It is always amazing to me, ok, maybe not amazing, but NORMAL in Italy, how easy it is to forge new relationships with wonderful people. I've already written about how I met Rosalia and Roberto over lunch in Bologna, exchanged emails and phone numbers, and ended up seeing them for THREE days during our Veneto trip. How likely is it that this would happen in the U.S? In my neighborhood, you could live next door to people for 5 years, and not know their names!
On our first evening in Follina, (population 4,019) we walked a block to the main intersection of town, and had a choice of three bars/cafes. We went to the most crowded one, where many locals seemed to gather. DOCG prosecco: 90 cents. How could we go wrong? We grabbed the only free table outside (maybe there were a total of six tables), and began watching the local scene.
There were a group of 7 or 8 local men gathered at the other tables. After a few minutes, the church bells rang 7 p.m.. Many seemed to begin their good-byes, and the group split off on foot, or bicycle and one work vehicle to head home. There was one gentleman left at the table with his glass of prosecco. I looked over and smiled. He smiled back. I said "Buona sera". He said "Buona sera". I said in Italian, "Do you live here?" That was all it took. In seconds, he was at our table chatting and asking about where we were from. The server was summoned, and he ordered "two more glasses for his new friends."
We spent the next hour with Giuliano, exchanging info about our lives, families, the town, the area, travel, work, etc. At 8:00, he left to go home for dinner. ( I believe I could go to our local wine bar every night for a month and not end up with a new friend. I think I will do a little experiment on this...ok, maybe once a week! LOL)

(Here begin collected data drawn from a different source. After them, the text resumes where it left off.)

Relaxed point defects in Ba2MgTe3 (Pnma)

Each is one defect in a periodic cell, named by the atoms that it adds and removes. Nearby atoms may have rearranged, and its site needn't be the most stable one. Unless it was free, the lattice is the bulk crystal's, which may come from another functional.

Te in place of one Ba atom (Ba15Mg8Te25, charge -1, atomic moments summing to 0.6 μB), relaxed in r2SCAN:
48
Lattice="0 -9.5808 0 -9.8932 0 0 0 0 -19.227" pbc="T T T"
Ba -2.391 -3.593 -18.495
Ba -2.329 -8.379 -18.398
Te -8.695 -3.615 -17.889
Te -8.678 -8.407 -17.846
Te -4.846 -5.998 -17.363
Te -4.845 -1.202 -17.357
Mg -6.175 -8.39 -16.663
Mg -6.194 -3.6 -16.709
Ba -9.086 -1.205 -15.152
Ba -9.085 -6.002 -15.149
Te -1.813 -3.602 -14.96
Te -1.815 -8.392 -14.937
Te -6.753 -3.599 -13.986
Te -6.754 -8.39 -13.942
Ba -4.144 -5.999 -13.722
Ba -4.145 -1.208 -13.719
Mg -1.233 -8.393 -12.222
Mg -1.235 -3.603 -12.227
Te -9.793 -6.01 -11.559
Te -9.794 -1.196 -11.554
Te -3.714 -8.404 -11.037
Te -3.699 -3.614 -11.03
Ba -7.338 -3.592 -10.461
Ba -7.283 -8.372 -10.369
Ba -2.502 -6.054 -8.8
Ba -2.501 -1.181 -8.81
Te -6.069 -5.937 -8.35
Te -6.065 -1.242 -8.365
Te -0.046 -3.596 -7.778
Te -9.847 -8.386 -7.657
Mg -8.468 -5.96 -7.026
Mg -8.465 -1.226 -7.045
Ba -5.408 -3.595 -5.81
Te -3.068 -1.139 -5.363
Te -3.054 -6.055 -5.348
Te -7.92 -5.385 -4.298
Te -7.932 -1.734 -4.32
Ba -0.876 -8.407 -4.134
Te -7.35 -8.337 -4.075
Ba -0.989 -3.591 -4.096
Mg -3.711 -6.014 -2.69
Mg -3.719 -1.197 -2.7
Te -4.948 -3.603 -1.883
Te -4.94 -8.4 -1.745
Te -1.207 -6.024 -1.416
Te -1.212 -1.163 -1.417
Ba -7.522 -6.03 -0.864
Ba -7.527 -1.204 -0.87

The next morning, we were in the bar/caffe across the street having coffee. Three interesting things happened. Another of the men we had seen the night before was seated out in front with a glass of prosecco (at 10 a.m.). He spoke to us, and seemed to already know we were "the Americans in town". Another man walked by and stopped purposely to ask how our visit was going. He already knew I could speak enough Italian to chat. He said, "You are American, right?" I said we were, and he replied, "But you are of Italian descent, no? I can see it in your face. You ARE Italian." I wanted to hug him! Soon Giuliano rode by on his bike, and stopped. We invited him to have coffee with us. He said he was on his way to work, but he would be there at noon.
It was market day in Follina. We browsed the two block area of stalls and booths until 12. We returned to the caffe, with coffee to wait for Giuliano. He never showed up. We waited until 1:00. We were somehow disappointed we had been stood up!
Unbeknownst to us, Giuliano had to work until 2:30. We were out for the afternoon, but he came by our hotel several times, asking at the desk for the "blond lady from California." He kept trying, and finally found us on the terrace having a drink at 7:00, before our anniversary dinner. We invited him to stay and have a drink with us. He was so apologetic, and had a business card with his home phone, cell phone and email. We spent another delightful hour with Giuliano, our new friend in Follina.
I am as friendly in California as I am in Italy. I have never made a friend in a bar/restaurant or caffe in the U.S. What is the magic that happens in Italy to make this a common experience? Maybe it is just because we are visitors from afar, but I don't think that is all. It think we have unfortunately become less trusting of strangers, more paranoid about safety or crime, and that there is also a cultural difference of connecting over food and wine. Maybe it doesn't matter why this is so easy there, but thank God it is.